Closely guarded by police on foot, bikes and in squad cars, protest leaders yelled into bullhorns "What do we want? Justice! When do we want it? Now!"

Participants waved large signs that said, "I stand with Wal-Mart strikers," and "Pay your associates a living wage."

The march, which began at 10 a.m., was pulled together by Minnesotans for a Fair Economy and included 100 fast-food, health care and janitorial workers from Centro de Trabajadores Unidos en Lucha (CTUL).

Also present were members of Take Action Minnesota, the Teamsters union, the St. Paul Federation of Teachers and current or past employees of Wal-Mart and McDonald's. CTUL janitors joined the 10 a.m. protest at Wal-Mart in St. Paul after leaving an earlier protest at Home Depot at the Quarry in Minneapolis.

Friday's Wal-Mart actions were among 1,600 scheduled at stores across the country, though Wal-Mart spokeswoman Kayla Whaling said the company expected protests to reach only 200 to 300 stores nationwide.

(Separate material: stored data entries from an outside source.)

{"compound": "cubic GaIrTiZn", "space_group": "F-43m", "method": "MACE-MPA-0 (machine-learned potential)", "lowest q = 0 optical phonon frequency ν_opt (minus sign if imaginary) [cm-1]": 104.2}
{"compound": "Cd2SiO4", "space_group": "P-3m1", "method": "LAK", "remark": "doubtful: it includes the strain energy of another functional's geometry", "ΔHf [eV/atom]": -2.1}
{"compound": "monoclinic Sn2Ca3SrO8", "space_group": "Pm", "method": "G0W0+BSE", "589 nm refractive index with excitonic contributions included": 1.984}
{"compound": "tetragonal In4BAs5", "space_group": "I-4", "method": "GGA-PBEsol", "ΔHf [eV/atom]": -0.1}
{"compound": "tetragonal TlCs4I4Cl", "space_group": "I4", "system": "+1.6% [100] uniaxial strain, lateral dimensions fixed", "method": "PET-OMAD-S (machine-learned potential)", "remark": "without LO-TO splitting", "ω_max(Γ) [cm-1]": 113}
{"compound": "cubic Au3Ru", "space_group": "Pm-3m", "method": "BEEF-vdW", "bulk modulus K [GPa]": 141}
{"compound": "tetragonal GaAs", "space_group": "I4mm", "method": "r²SCAN", "ρλ perpendicular to the c-axis [10⁻¹⁶ Ω m²]": 8.922, "ρ0 × λ (∥ c) [10⁻¹⁶ Ω m²]": 26.19}
{"compound": "monoclinic NbHfSi2O7", "space_group": "C2", "method": "AM05", "computed band gap [eV]": 0.0}
{"compound": "tetragonal CrV2Ti", "space_group": "P4/mmm", "method": "MS0", "ΔHf [eV/atom]": 0.1}
{"compound": "ilmenite-type NiMnO3", "space_group": "R-3", "system": "-1% biaxial strain parallel to (0001)", "method": "r²SCAN", "remark": "without LO-TO splitting", "ω_max(Γ) [cm-1]": 675}
{"compound": "monoclinic ZnCd3S3Se", "space_group": "Pm", "method": "GGA-PBEsol", "hole effective mass mh* harmonically averaged over directions [m0]": 0.297, "shear modulus (VRH average) [GPa]": 19.38, "modulus of elasticity (Hill average) [GPa]": 52.62, "Poisson's ratio (Voigt–Reuss–Hill average)": 0.357, "longitudinal wave velocity of the polycrystalline aggregate [km/s]": 4.182, "polycrystalline transverse sound velocity [km/s]": 1.970}
{"compound": "TiNb2AlC2", "space_group": "P63/mmc", "method": "WC", "computed band gap [eV]": 0.0}
{"compound": "rock-salt ScS", "space_group": "Fm-3m", "system": "-2.25% [001] uniaxial strain, lateral dimensions fixed", "method": "optB86b-vdW", "computed band gap [eV]": 0.0, "observed": "unstrained ScS (Fm-3m): band gap 0 eV (metallic, no gap)"}
{"compound": "orthorhombic IrRu5V2", "space_group": "Amm2", "method": "BEEF-vdW", "average volume per atom [Å3/atom]": 14}
{"compound": "Na3Cd2Cl7", "space_group": "I4/mmm", "method": "GGA-PBEsol", "remark": "without LO-TO splitting", "ω_max(Γ) [cm-1]": 279}
{"compound": "MgScZr2", "space_group": "Pmm2", "method": "DFT-LDA", "ΔHf [eV/atom]": 0.0}
{"compound": "RbKCa2P2", "space_group": "P4mm", "method": "PET-OMat-S (machine-learned potential)", "average volume per atom [Å3/atom]": 33}
{"compound": "triclinic KCs3H4O4", "space_group": "P1", "method": "SevenNet-l3i5 (machine-learned potential)", "ΔHf [eV/atom]": -1.3}
{"compound": "tetragonal Ag3AsS4", "space_group": "I-42m", "method": "r²SCAN", "lattice parameter along the a axis [Å]": 5.726, "lattice parameter c [Å]": 11.10, "calculated density [g/cm³]": 4.808, "nearest-neighbor distance averaged over all atoms [Å]": 2.333}
{"compound": "trigonal Sn2CuNiCo", "space_group": "P3m1", "system": "+2% biaxial strain parallel to (11-20)", "method": "r²SCAN", "(11-20) out-of-plane strain [%]": -1.717}
{"compound": "tetragonal Cr2LaSi2C", "space_group": "P4/mmm", "system": "+1% [001] uniaxial strain, lateral dimensions fixed", "method": "r²SCAN", "DOS within ~0.2 eV of EF [states/eV per atom]": 0.574, "strain energy Es [meV atom⁻¹]": 1.229, "uniaxial stress σ (positive in tension) [GPa]": 2.617}
{"compound": "cubic ThO2", "system": "under 3 GPa pressure", "method": "r²SCAN", "remark": "without LO-TO splitting", "ω_max(Γ) [cm-1]": 461, "observed": "ThO2 (Fm-3m): highest zone-centre phonon 466 cm⁻¹ (by Raman spectroscopy, on a single crystal)"}
{"compound": "tetragonal Pb2Cl5F", "space_group": "I4mm", "method": "GGA-PBEsol", "hole effective mass mh* harmonically averaged over directions [m0]": 1.287, "highest phonon frequency at q = 0 for the cell used in the calculation [cm-1]": 348.4}
{"compound": "monoclinic InNaCs2I4", "space_group": "P2/m", "system": "(001) in-plane biaxial strain of +3%, no out-of-plane cell relaxation", "method": "DFT-LDA", "strain energy Es [meV atom⁻¹]": 7.790, "mean biaxial stress (tension positive) [GPa]": 0.903}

Over the past three years, she said, "many of these scheduled protests never materialize." Whaling also noted that the majority of "protesters are from paid union groups and not our Wal-Mart associates. These large gatherings often involve hundreds of paid union people and maybe one or two of our associates."

Holding a large protest sign above his head outside Wal-Mart, Mike Schrader, from the United Church of Christ, said he was marching to send Wal-Mart and McDonald's a message. "These workers need a living wage. Not welfare," he said.

His friend, retired United Christ minister Bill Albertson, agreed. "These workers are hardly surviving on what they are making. And yet look at what the CEO is making."

Alisha Williams said she knows first hand what Wal-Mart's work policies do to employees' families. "I am a former Wal-Mart employee. But now I am an organizer," said Williams, who brought others to protest Friday from the Greater Minnesota Workers Center in St. Cloud. "I was a cashier at Wal-Mart in St. Cloud for a year making $7.65 an hour. It was very difficult being their employee. I didn't feel like I had a voice."

She has an asthmatic son but found it hard to get time off. "You couldn't ask for time off because the work schedule was set a month in advance," Williams said. "If you couldn't come in, you risked your job. And the wages were not enough. It was hard. I could not afford to buy my baby diapers."

Whaling at Wal-Mart said the average Wal-Mart associate makes $11.83 an hour and that full-time workers can earn up to six sick days a year depending on their length of service.

Steve Philion, chairman of the workers center in St. Cloud, said Wal-Mart's averages are still not enough. "Workers deserve a fair wage. So I support the fight for $15 an hour."

Guillermo Lindsay, the night manager at McDonald's Uptown restaurant in Minneapolis, said he was recently forced to come to work with the stomach flu because managers didn't answer their phones when he called four times to alert them that he was ill. "If I didn't come in, I would have gotten written up, suspended or fired. Instead I came in and then two other workers got sick."

Now Lindsay, Williams and hundreds of others are demanding legislation that provides sick leave for workers.

While Friday's crowd was quickly moved along by police, shoppers inside the packed Wal-Mart store paid little notice. Tom Flynn showed up at the store to look for a cellphone for his mother. "There was a strike? A protest?" he said as he exited the store just as the protesters passed. "Inside, it's calm. There are a couple of police officers in there. But I think they were there to prevent any shoplifting."